__Directions for this task__
For each statement, answer yes or no as to whether it agrees with the comment thread below, and quote the exact words that decide it: (a) The commenter whose dad died from an aneurism was with him at the time. (b) The father for whom "It was 24" was twenty years older than the commenter's mother. (c) The grandmother who wrote farewell letters kept her faith in God after her husband's death.

__Selected text__

_ _ _ _

I used to do lots of things I didn't much enjoy. Now I am officially a writer. It's what I always wanted to be.

25 thoughts on “#writephoto microfiction: The tides of the night”

    1. I’m glad you like the result 🙂 I’ve had a sequence of migraines, troubled also by the anniversary of the deaths of both my parents. The brain does funny things with words sometimes.

      1. I read the loving piece you wrote in honour of your mother. Such anniversaries are hard. This year was 25 years for my dad, and it was particularly rough. I find myself missing him more than usual so I understand how it makes the heart heavy.

      2. It was 24 for my dad. He was twenty years older than my mother, but she only managed another ten years without him. It’s good that we still miss them. It keeps them alive and close.

      3. My dad died at 64. My mother’s spirit died with him. Her body went on for almost another 20 years, of which I was her caregiver off and on, then mostly on from 2004/5. It was 6 years in April since her death, one day after her 83rd birthday. I wasn’t with my dad when he suddenly and unexpectedly died from an aneurism, but I was with my mother when she passed.

      4. That’s the hardest part of life, it must be, living on after the one you love most has died. Hard for you too to see her failing. My mother’s father died when he was 56 and my grandmother went from one nervous breakdown to another for the next ten years. She lived for another thirty years after him, losing all her faith in God and religion and just waiting for the day when she felt she was no longer any use to anyone. When that day came, she wrote a farewell letter to each of her children and grandchildren, went to bed and never woke again. I’ve met few women as strong-willed as she was. My mother turned out similar. I hope I do too.

_ _ _ _

__Recorded information__
Properties predicted by machine learning for materials that may not exist (not simulated directly):

Q: What does ML-r2SCAN+rVV10 with HSE06 band edges give for the K(110)/La<sub>2</sub>SiO<sub>5</sub>(010) contact (remark: this method failed a lab check)?
A: The electron Schottky barrier is 1.34 eV.

Task: estimate the ML-r2SCAN+rVV10 result for non-crystalline Si0.526C0.474:H (24 at.% H, 2.379 g/cm3) (remark: a learned potential made the glass).
Answer: tensile modulus 184 GPa

Q: What does ML-r2SCAN give for the (0001) face of Cu<sub>2</sub>HgSn<sub>2</sub>O<sub>4</sub> (P-3m1, no. 164)?
A: The work function φ is 4.79 eV.

Task: estimate the ML-r2SCAN with HSE06 band edges result for Co at the Ti position (CoTi) in Sr<sub>2</sub>TiO<sub>4</sub> (P2<sub>1</sub>/c, no. 14) (remark: further charges may be stable).
Answer: (0/−) CTL above the VBM 2.86 eV

Task: estimate the ML-HSE06+SOC result for Cd<sub>0.5</sub>Hg<sub>0.5</sub>Te/Hg<sub>0.125</sub>Cd<sub>0.875</sub>Se<sub>0.0625</sub>Te<sub>0.9375</sub>, (001) orientation, at the in-plane lattice constant of CdTe (remark: this method failed a lab check).
Answer: conduction band offset (Hg<sub>0.125</sub>Cd<sub>0.875</sub>Se<sub>0.0625</sub>Te<sub>0.9375</sub> relative to Hg<sub>0.5</sub>Cd<sub>0.5</sub>Te) 0.36 eV

Q: What does ML-r2SCAN+rVV10 give for a-Ge–Si–Se (25 at.% Ge, 13 at.% Si and 62 at.% Se) (remark: a learned potential made the glass)?
A: The material density is 3.99 g/cc.

Q: What does ML-r2SCAN give for Ta<sub>4</sub>Ti<sub>13</sub>Ge<sub>4</sub> (Pmm2, no. 25)?
A: The estimated energy band gap is 0.00 eV.

Q: What does ML-r2SCAN give for Rb2C2O4 (P21/c)?
A: The G is 11.2 GPa.

Q: What does ML-r2SCAN give for Sc<sub>4</sub>PtTe (P4<sub>2</sub>/mcm, no. 132)?
A: The bulk modulus K is 80 GPa.

Task: estimate the ML-HSE06 result for a-Ge–As–Te–Se (18 at.% Ge, 42 at.% As, 14 at.% Te and 26 at.% Se) (remark: a learned potential made the glass).
Answer: estimated E<sub>g</sub> excluding tail states 1.69 eV

Task: estimate the ML-r2SCAN result for Mg<sub>4</sub>Cu<sub>2</sub>NiAg<sub>3</sub> (P4/mmm, no. 123).
Answer: bulk modulus K 84 GPa

Q: What does ML-r2SCAN give for N in W at 650 K?
A: The Gibbs free energy of grain boundary segregation is -2.83 eV.

Q: What does ML-r2SCAN+rVV10 give for the (011) face of ordered Ga<sub>1.125</sub>Al<sub>0.875</sub>O<sub>3</sub> (Pm, no. 6)?
A: The ionization energy is 7.57 eV.

Q: What does ML-r2SCAN+rVV10 with HSE06 band edges give for Cmce Ga(001) on I4/mmm Ba4Sb2O(001) (remark: this method failed a lab check)?
A: The electron Schottky barrier is 0.40 eV.

Task: estimate the ML-r2SCAN result for a neutral Mn vacancy defect (VMn) in MnHfAs (R-3, no. 148) (Mn-rich).
Answer: E<sub>f</sub> 0.31 eV

Task: estimate the ML-r2SCAN+rVV10 result for a-Zn<sub>0.58</sub>Al<sub>0.19</sub>Nb<sub>0.17</sub>Ga<sub>0.06</sub>O<sub>x</sub> (remark: a learned potential made the glass).
Answer: E<sub>form</sub> -2.24 eV atom⁻¹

_ _ _ _

__Problem solution__
(a) No: "I wasn’t with my dad when he suddenly and unexpectedly died from an aneurism".
(b) Yes: "He was twenty years older than my mother".
(c) No: "losing all her faith in God and religion".